A - I imagine it would then become possible to fly airplanes between planets, perhaps balloons? Would space travel become easier or harder?
B - According to another lemmy post, we would start to hear sound waves from the sun (A constant jackhammer sound - delightful)
C - Each each planet become the center of some mega cyclone (like the Jupiter storms, but bigger)?
D - At some point the air above us wouldn’t be pushing down onto the earth at sea level, could we survive the additional pressure?
You say that air doesn’t weigh much but 1 atmosphere of pressure is already 14.7 pounds pee square inch at sea level. That’s enough to flatten a steel barrel if a vacuum is pulled inside it. The consequences of increased atmospheric pressure at the earths surface alone would be nothing short of a mass extinction event. Every planet would become a gas giant, and potentially even brown dwarfs if not stars in their own rights. I bet Saturn and Jupiter would ignite at the very least.
If we thought global warming was bad, the heating of the gas accretion combined with the insulating effects of a thicc atmosphere would likely completely eradicate all life.
On the plus side, it would be one hell of a show before all life burns out of existence.

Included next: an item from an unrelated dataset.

Computed values

When MoCl5 adsorbed on a full inhibitor layer of butanoic acid (bound by nPrCOOH + NH2* → C4H7O2* + NH3; 4.3 per nm²), less one molecule per cell, on amorphous Si3N4 film surface with NH2 and NH site densities of 4.3 and 4.3 nm⁻², respectively (supercell area 1.16 nm², p_gas = 10 Pa) is calculated with transition-state theory on HSE06-D3(BJ)//r²SCAN+rVV10 (remark: not checked against measurements; one patch of a glass that a learned potential made; the slab has a lower form; with estimated vibrations), the log10 of the equilibrium fractional coverage by the intact molecule at 400 °C, ignoring reactions is -7.9. We ran transition-state theory on r²SCAN+rVV10 on dichlorodimethylsilane adsorbed on clean TiN (100) facet (supercell area 1.16 nm², p_gas = 10 Pa) (remark: not checked against measurements) and found that its log10 of the equilibrium fractional coverage by the intact molecule at 250 °C, ignoring reactions is -0.1. We ran transition-state theory on r²SCAN+rVV10 on HfCl4 adsorbed on a full inhibitor layer of 3-hexyne (bound by hexyne → C6H9* + ½ H2; 3.0 per nm²) on clean platinum (111) surface (supercell area 1.67 nm², p_gas = 10 Pa) (remark: not checked against measurements; with estimated vibrations) and found that its log10 of the equilibrium fractional coverage by the intact molecule at 250 °C, ignoring reactions is -8.5. When tetrakis(tert-butoxo)hafnium adsorbed on a full inhibitor layer of bis(dimethylamino)dimethylsilane (bound by SiMe2(NMe2)2 + H* → SiC4H12N* + C2H7N; 2.1 per nm²), less one molecule per cell, on a-SiO2 (4.1 OH/nm²) (supercell area 1.45 nm², p_gas = 10 Pa) is calculated with transition-state theory on ωB97M-V//r²SCAN+rVV10 (remark: not checked against measurements; crowded by its periodic images; one patch of a glass that a learned potential made; the reference layer relaxed to a lower form; the slab has a lower form; with estimated vibrations), the log10 of the equilibrium fractional coverage by the intact molecule at 250 °C, ignoring reactions is -5.9. We ran transition-state theory on rev-vdW-DF2//r²SCAN+rVV10 on RuO4 adsorbed on a full inhibitor layer of trichloro(propyl)silane (bound by Si(nPr)Cl3 → SiC3H7Cl* + 2 Cl*; 1.3 per nm²) on clean ruthenium (0001) surface (supercell area 1.57 nm², p_gas = 10 Pa) (remark: not checked against measurements; with estimated vibrations) and found that its log10 of the equilibrium fractional coverage by the intact molecule at 250 °C, ignoring reactions is 0.0. When tetrakis(dimethylamido)molybdenum adsorbed on a full inhibitor layer of (dimethylamino)trimethylsilane (bound by SiMe3(NMe2) + H* → SiC3H9* + C2H7N; 2.7 per nm²) on a-Al2O3 (7.2 OH/nm²) (supercell area 1.11 nm², p_gas = 10 Pa) is calculated with transition-state theory on HSE06-D3(BJ)//r²SCAN+rVV10 (remark: not checked against measurements; one patch of a glass that a learned potential made; the slab has a lower form; with estimated vibrations), the log10 of the equilibrium fractional coverage by the intact molecule at 250 °C, ignoring reactions is -8.4. We ran transition-state theory on r²SCAN+rVV10 on (cyclopentadienyl)tris(dimethylamido)hafnium adsorbed on a full inhibitor layer of 3-hexyne (bound by hexyne → C6H9* + ½ H2; 3.4 per nm²), less one molecule per cell, on clean tungsten (110) surface (supercell area 1.48 nm², p_gas = 10 Pa) (remark: not checked against measurements; with estimated vibrations) and found that its log10 of the equilibrium fractional coverage by the intact molecule at 250 °C, ignoring reactions is -5.5. When HfCl4 adsorbed on a full inhibitor layer of aniline (bound by aniline + OH* → C6H6N* + H2O; 4.2 per nm²), less one molecule per cell, on a-HfO2 (6.7 OH/nm²) (supercell area 1.19 nm², p_gas = 10 Pa) is calculated with transition-state theory on r²SCAN+rVV10 (remark: not checked against measurements; it binds more strongly between the inhibitors; one patch of a glass that a learned potential made; rates may be too high at low temperature; with estimated vibrations), the log10 of the equilibrium fractional coverage by the intact molecule at 250 °C, ignoring reactions is -7.8. We ran transition-state theory on r²SCAN+rVV10 on acetone adsorbed on clean copper (111) surface (supercell area 0.88 nm², p_gas = 10 Pa) and found that its log10 of the equilibrium fractional coverage by the intact molecule at 250 °C, ignoring reactions is -6.1. When SiH4 adsorbed on Si(110), with one H on each top Si atom (1.25 nm² cell, gas at 10 Pa) is calculated with transition-state theory on r²SCAN+rVV10 (remark: not checked against measurements), the log10 of the equilibrium fractional coverage by the intact molecule at 250 °C, ignoring reactions is -8.5. We ran transition-state theory on rev-vdW-DF2//r²SCAN+rVV10 on HfCl4 adsorbed on a full inhibitor layer of 3-hexyne (bound by hexyne → C6H9* + ½ H2; 3.3 per nm²), less one molecule per cell, on clean molybdenum (110) surface (supercell area 1.54 nm², p_gas = 10 Pa) (remark: not checked against measurements; it binds more strongly between the inhibitors; with estimated vibrations) and found that its log10 of the equilibrium fractional coverage by the intact molecule at 250 °C, ignoring reactions is -9.2. When MoO2Cl2 adsorbed on a full inhibitor layer of acetylacetone (enol) (bound by Hacac + OH* → C5H7O2* + H2O; 3.0 per nm²) on hydroxylated monoclinic ZrO2(-111), with 4.5 bridging OH per nm² (1.33 nm² cell, gas at 10 Pa) is calculated with transition-state theory on HSE06-D3(BJ)//r²SCAN+rVV10 (remark: not checked against measurements; with estimated vibrations), the log10 of the equilibrium fractional coverage by the intact molecule at 400 °C, ignoring reactions is -8.3.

Yeah, this question kinda undersells how it’s sprinkling a couple aspirational rocks into an enormous cosmic gas cloud, rather than providing those rocks with a quaint environment. Even the provolone-slice model that’s 1 AU thick is only lighter by two orders of magnitude. It’s one million times the total mass of everything else in the solar system. Spreading it on as thickly as our soupy atmosphere, where even certain mammals can flap hard enough to hunt in midair, would have an impact on world events the way a period impacts a sentence.